Students urged to master English language
Senior adviser to the minister of education, Dr Franklin Johnston, is urging students to ensure they master the English language, as this is one skill which demonstrates their competence in many areas.
"It is extremely important to your future that each of you master English, because you are not just going to remain here, you're going to go right up to the top of some organisation ... you're going to go abroad, and one of the things that will always serve you well is if you know your English well, you speak it well and you can do it well," he said.
Dr Johnston was speaking at the annual Grade Six Achievement Test (GSAT) awards function of the National Security Employees Co-op Credit Union at its Cross Roads location in Kingston last week.
The senior adviser shared with the students that he has worked in many countries around the world and English "is one thing that takes me through, because no matter what your skill or expertise, you have to be able to communicate with people".
He noted, however, that having a command of English does not mean they cannot speak all the other languages, including Jamaican creole, "but what it means is that you want to know you have one thing that you do well, because it opens doors for you."
In the meantime, Dr Johnston congratulated the scholarship awardees on their achievements and encouraged them to enter this new phase of their lives with a sense of purpose. He also reminded them to have faith, work hard and continue to strive for success.

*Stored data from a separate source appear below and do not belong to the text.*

Simulation summary

LaCu<sub>5</sub> (P6/mmm, hexagonal), on the lattice of LaCo5 by MS2 → computed band gap 0.0 eV; vs expt.: unstrained LaCu5 (Haucke compound, P6/mmm): band gap 0 eV (a metal, no gap)
Co<sub>3</sub>SeGe<sub>2</sub>S (R3m, rhombohedral), on the lattice of Co3SeSn2S by DFT (LDA) → computed band gap 0.0 eV
PbGeTi<sub>2</sub>O<sub>6</sub> (I4mm, tetragonal) by PBE0 → computed band gap 3.8 eV
rosiaite-type NiSb<sub>2</sub>O<sub>6</sub> by HSE03 → computed band gap 2.8 eV; vs expt.: NiSb2O6 (tetragonal trirutile, P42/mnm): band gap 3.2 eV (powder, nanostructure, UV-vis absorption)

RPA@r2SCAN run on ordered NaMg0.5Zn0.5BN2 in C222, orthorhombic (remark: doubtful: the cell and its end members may not have kept one structure) finished: mixing energy relative to NaMgBN2 and NaZnBN2 in the I-4m2 structure = 4.183 meV per atom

Bi2Na2S3Te (Cm, #8); PET-MAD-S 1.6 (machine-learned potential); formation enthalpy: -0.82 eV per atom
VTiSi4(110) surface (F222, #22), 8.1 Å film; DFT-PBE; vacuum work function: 4.13 eV
karrooite (MgTi2O5) (Cmcm), (001) surface, 5.0 Å film; DFT-r2SCAN; mean distance to the closest neighbouring atom: 1.815 angstrom; slab thickness d between the centres of the outermost atoms: 4.059 angstrom; shortest nearest-neighbor distance: 1.683 angstrom
cuprostibite (Cu2Sb), Sn(Sb), 1 in 8; PET-OMat-S (machine-learned potential); energy of substitution: -0.03 eV
In2Ga2AlAs5 (R3m), neutral Al-on-In antisite (site 1 of 2), 40-atom cell; DFT-PBE; calculated HOMO-LUMO gap: 0.000 eV
Rh3Te2 (Cmcm), (100) surface, 3.7 Å film; DFT-PBEsol; specific surface energy: 0.71 J/m^2
AlScCS (Pmm2, #25), neutral Vac(Sc), 32-atom cell, from the pure elements; DFT-PBEsol (remark: doubtful: it includes the strain energy of another functional's geometry); formation energy E_f: 6.11 eV
Al7Cu3Co4 (P3m1, #156); DFT-PBE; cell parameter a: 2.749 angstrom; length of lattice vector c: 28.25 angstrom
pyrite-type OsSe2(001) surface, 11.9 Å film; DFT-PBEsol; specific surface energy: 1.38 J/m^2
Ga2SeS (R3m, #160), 2D slab, 1 layer; PBE0@PBE (remark: doubtful); E_vac − E_VBM: 6.80 eV
AuZnGe2 (Pmn21, #31); DFT-PBEsol; DOS within ~0.2 eV of EF: 0.405 states/eV per atom
Mo2WSi6, (001)-oriented film, about 10 Å thick ({100} on the underlying tetragonal axes), with Nb for the outermost Mo; DFT-PBEsol; mean distance to the closest neighbouring atom: 2.586 angstrom; separation of the outermost nuclei along the surface normal: 8.044 angstrom; dNN between a substituted site and the rest of the film: 2.618 angstrom
ZrWC2 (P-6m2); DFT-PBEsol; cell parameter a: 3.097 angstrom; length of lattice vector c: 5.391 angstrom; theoretical density: 11.09 g/cm³; mean distance to the closest neighbouring atom: 2.207 angstrom; shortest nearest-neighbor distance: 2.173 angstrom
Zn2Na2AsSb (P4mm, #99), neutral Na(i), 24-atom cell, from the pure elements; DFT-PBE (remark: doubtful: it includes the strain energy of another functional's geometry); formation energy E_f: 1.59 eV
NiCoFe2B4 (Pm, #6), Mn(Fe) (site 1 of 2), 1 in 8; DFT-PBE; cell parameter a: 3.978 angstrom; b-axis length: 2.982 angstrom; length of lattice vector c: 5.340 angstrom; mean dopant–neighbour distance over the 7 closest atoms: 2.139 angstrom; atomic volume change ΔΩ/Ω0: 0.394 %
HfSTe (C2/m, #12), 2D slab, 1 layer; DFT (LDA) (remark: doubtful); DOS within ~0.2 eV of EF: 0.166 states/eV per atom
GeCrTe3, Ga(Cr) in a sheet, 1 in 6; DFT-PBEsol; cell parameter a: 6.816 angstrom; separation of the outermost nuclei along the surface normal: 3.489 angstrom; mean dopant–neighbour distance over the 6 closest atoms: 2.828 angstrom; ΔA_atom/A_atom: 0.497 %
InGa2Al3Sb6 (C2); PET-OMat-S+D3(BJ) (machine-learned potential); mean atomic volume: 29.9 Å³/atom
TiS2 (P-3m1, #164), 2D slab, 5 layers; optB88-vdW; cleavage energy Ecl: 0.48 J/m^2
inverse spinel SnCd2O4 (Imma, #74); DFT-PBEsol; formation enthalpy: -1.39 eV per atom
MoSSe (P63mc, #186), 2D slab, 1 layer; DFT (LDA) (remark: doubtful); CBM depth below vacuum: 3.60 eV
SnO2 (P3221, #154); DFT-PBEsol; mean atomic volume: 16.4 Å³/atom; vs observed: SnO2 (P42/mnm): volume 11.91 Å³/atom (diffraction)
Ta2LiS4, 2D slab; DFT-PBEsol (remark: doubtful); vacuum work function: 5.84 eV
skutterudite CoP3; DFT-PBE (remark: doubtful); DOS within ~0.4 eV of EF: 0.054 states/eV per atom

Simulation summary

According to r2SCAN, the (101) face of tetragonal TaRh (space group P4/mmm) has a surface energy of 2.4 J/m2.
{"compound": "low-density amorphous InGaZnO4 (5.24 g/cm³)", "system": "In atom (neighbours O at 2.12, 2.12, 2.15, 2.16 and 2.23 Å; nearest metal Zn at 3.19 Å; 3.91 Å from the defect) at an O vacancy holding one H (charge 0; as H on metal; the missing O was bonded to 1 In and 2 Zn; nearest metals Zn at 1.8 Å, In at 1.9 Å, Zn at 2.1 Å, Zn at 2.5 Å and Zn at 3.2 Å)", "method": "HSE06 on r2SCAN geometries", "remark": "not checked against measurements; a learned potential made the glass; this method's Ga and In couplings were 30 to 70% too small in two measured radicals; the isotropic part lacks core polarization; this form is never the stable one in HSE06", "isotropic ¹¹⁵In hyperfine coupling [MHz]": 62.4, "principal ¹¹⁵In hyperfine value (smallest in size) [MHz]": 60.4, "principal ¹¹⁵In hyperfine value (middle in size) [MHz]": 60.6, "principal ¹¹⁵In hyperfine value (largest in size) [MHz]": 66.1}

Simulation summary

GGA-PBEsol run on B2 nickel monoaluminide (space group Pm-3m), (110) facet, 10.1 Å film finished: workfunction = 4.85 eV; vs experiment: work function = 4.8 eV (single crystal, (110) face)
GGA-PBEsol run on Ti3HfO8 (space group Immm), neutral V_O center (site 1 of 3), 36-atom cell finished: theoretical largest spacing between adjacent energy levels near the Fermi level = 2.462 eV, theoretical gap between the highest occupied and lowest unoccupied levels = 0.000 eV
PBE+D3(BJ) run on Ga3InSe4 (space group Cm), 2D sheet, 2 layers (remark: doubtful) finished: E_vac − E_VBM = 5.45 eV
GGA-PBEsol run on In2SbAs (space group Cm) finished: shortest interatomic contact = 2.624 Å
GGA-PBE run on chromium monoantimonide, (10-10)-oriented film, about 10 Å thick, with As for the outermost Sb finished: workfunction = 4.73 eV
PBEsol+D3(BJ) run on Ga2SeS (space group R3m), sheet, 2 layers (remark: doubtful) finished: E_vac − E_VBM = 5.48 eV
PBE+D3(BJ) run on CuMgClBr3 (space group Cm), 2D sheet, 1 layer (remark: doubtful) finished: E_vac − E_VBM = 6.52 eV
GGA-PBEsol run on VCr3 (space group Fm-3m) finished: ΔEf = -0.07 eV atom⁻¹
GGA-PBEsol run on LiBGeO4 (space group I-4), (100) facet, 6.8 Å film finished: γ_surf = 1.24 J/m2
r²SCAN run on Al2La2I (space group P63/mmc), neutral V_I center, 30-atom cell finished: mean outward NN displacement Δr around the defect = -0.057 Å, maximum host-atom displacement = 0.061 Å
PBE0@PBE run on cubic BaCl2 (space group Fm-3m), (111) surface, 4.3 Å film finished: theoretical bandgap = 7.06 eV
optB88-vdW run on In2SeS (space group P63mc) (remark: doubtful: it includes the strain energy of another functional's geometry) finished: ΔEf = -0.55 eV atom⁻¹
Computed values

Formula, Case, Theory, Remark, Result
reaction Ti(CH3CH(CH3)O)3(NH3)* → Ti(CH3CH(CH3)O)3(NH2)* + H* on N/Ti-terminated TiN(100), -, rev-vdW-DF2, this method missed its lab check, reaction barrier measured from the adsorbed reactant 0.59 eV
amorphous InGaZnO4 with a low mass density of 5.53 g cm⁻³, "Zn atom (bonded to 4 O at 1.92 to 1.98 Å), melt-quench model no. 4, without defects", LAK on r2SCAN geometries, such values missed their lab check; a learned potential made the glass, nuclear quadrupole coupling constant C_Q of ⁶⁷Zn 16.5 MHz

Computed values

PbSrAsSbO6 (space group F-43m) | HSE (remark: doubtful: two programs disagree under PBEsol) | calculated lowest direct band-gap energy E_dir 2.503 eV
orthorhombic AgCNS (space group Pnnm), uniaxial [001] strain of +1% | GW (G₀W₀@r²SCAN) | calculated lowest direct band-gap energy E_dir 3.892 eV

formula	space group	theory	atomic volume [Å³ per atom]
Ge1 Pb1 Si4	#156	r²SCAN	23
Pt3 Y1 Zr2	#123	GGA-PBEsol	19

DFT results

formula	space group	method	remark	mixing enthalpy with respect to R32 BaSb2B2O7 and R32 BaBi2B2O7 [meV per atom]
BaBiSbB2O7	R3, rhombohedral	r²SCAN	doubtful: the cell and its end members may not have kept one structure	0.939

First-principles data

At the r2SCAN molecular dynamics level, a primary N recoil in AlN (aluminum nitride) in P6$_{3}$mc (wurtzite lattice, 4 Al nearest neighbours, simulation cell of 192 atoms at 0 K, initial velocity at roughly 3° to [10-10] and 59° to the direction towards a bonded neighbour, along a line passing 0.5 Å from the Al atom 3.6 Å in front) (remark: not checked against measurements; from the kinematics of one head-on collision with a free atom) shows a kinematic threshold energy E$_{th}$ of incident H ions for any lasting lattice damage of 59.9 eV, a kinematic threshold energy E$_{th}$ of incident He ions for any lasting lattice damage of 21.7 eV, a kinematic threshold energy E$_{th}$ of incident B ions for any lasting lattice damage of 15.3 eV, a kinematic threshold energy E$_{th}$ of incident F ions for any lasting lattice damage of 15.4 eV, a kinematic threshold energy E$_{th}$ of incident Ar ions for any lasting lattice damage of 19.5 eV and a kinematic threshold energy E$_{th}$ of incident As ions for any lasting lattice damage of 28.3 eV.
Compound	Symmetry	System	Theory	Result	measured
orthorhombic Nb7Ir2B10	No. 65	element: Ir	DFT (r2SCAN)	surface energy of the lowest termination of the easiest face 2.91 J/m²	-
monoclinic Zr2N2Po	No. 11	spin-restricted	DFT (r2SCAN)	density 7.29 g/cm³; cohesive energy 6.17 eV/atom	-
BaHfW2O6	Amm2	(100) surface	DFT (r2SCAN)	ionization potential 1.71 eV	-
monoclinic BiInO2(OH)2	No. 8	-	r2SCAN+rVV10	shear modulus 23 GPa; Young's modulus 64 GPa	-
SiAs4Te7	P-3m1	-	r2SCAN+D4	density 6.14 g/cm³; energy above competing phases 80 meV/atom	-
orthorhombic PtIn3	No. 63	-	DFT (r2SCAN)	bulk modulus 89 GPa	-
orthorhombic Rh5AgSn2	No. 55	-	DFT (r2SCAN)	bulk modulus 197 GPa	-
SiS2	I-42d	-	DFT (r2SCAN)	density 1.15 g/cm³; energy above competing phases 20 meV/atom; cohesive energy 4.27 eV/atom	SiS2 (Ibam): density = 2020 kg/m³ (298 K), cohesive energy = 4.21 eV per atom (heats of formation)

* amorphous InGaZnO₄, Zn atom (bonded to 4 O; 2.98 Å from the defect) at an O vacancy (charge 0; the missing O was bonded to 1 In and 2 Ga; nearest metals Ga at 1.6 Å, Ga at 1.8 Å, In at 2.3 Å, Zn at 2.9 Å and Zn at 3.0 Å): HSE06 on r²SCAN geometries (remark: such values missed their lab check; a learned potential made the glass) zinc-67 quadrupolar coupling C_Q -25.3 MHz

DFT results

According to r2SCAN meta-GGA, epsilon-TiH2 [I4/mmm] has an electronic density of states near the Fermi level (within about 0.2 eV) of 0.354 states/eV per atom.
According to PBE+D3(BJ), ZrTiSe4 [P2/m] has an electronic density of states near the Fermi level (within about 0.2 eV) of 0.214 states/eV per atom.
At the PBE+D3(BJ) level, HfSnSe2Te2 [Pm] shows an electronic density of states near the Fermi level (within about 0.2 eV) of 0.259 states/eV per atom.
At the DFT (PBEsol) level, the (10-10) surface of Hf2TiC3 [P-3m1] (8.3 Å film) shows an electronic density of states near the Fermi level (within about 0.2 eV) of 0.543 states/eV per atom.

The senior adviser also praised the credit union, which has provided more than $7 million in GSAT grants since the inception of the awards programme.
For the past eight years, the credit union has awarded children of members with yearly grants ranging from $10,000 to $20,000 per child.
The credit union hosts the function each year in honour of students who are successful in the GSAT exams and also assists parents to offset some of their back-to-school expenses. A total of 66 students were awarded this year.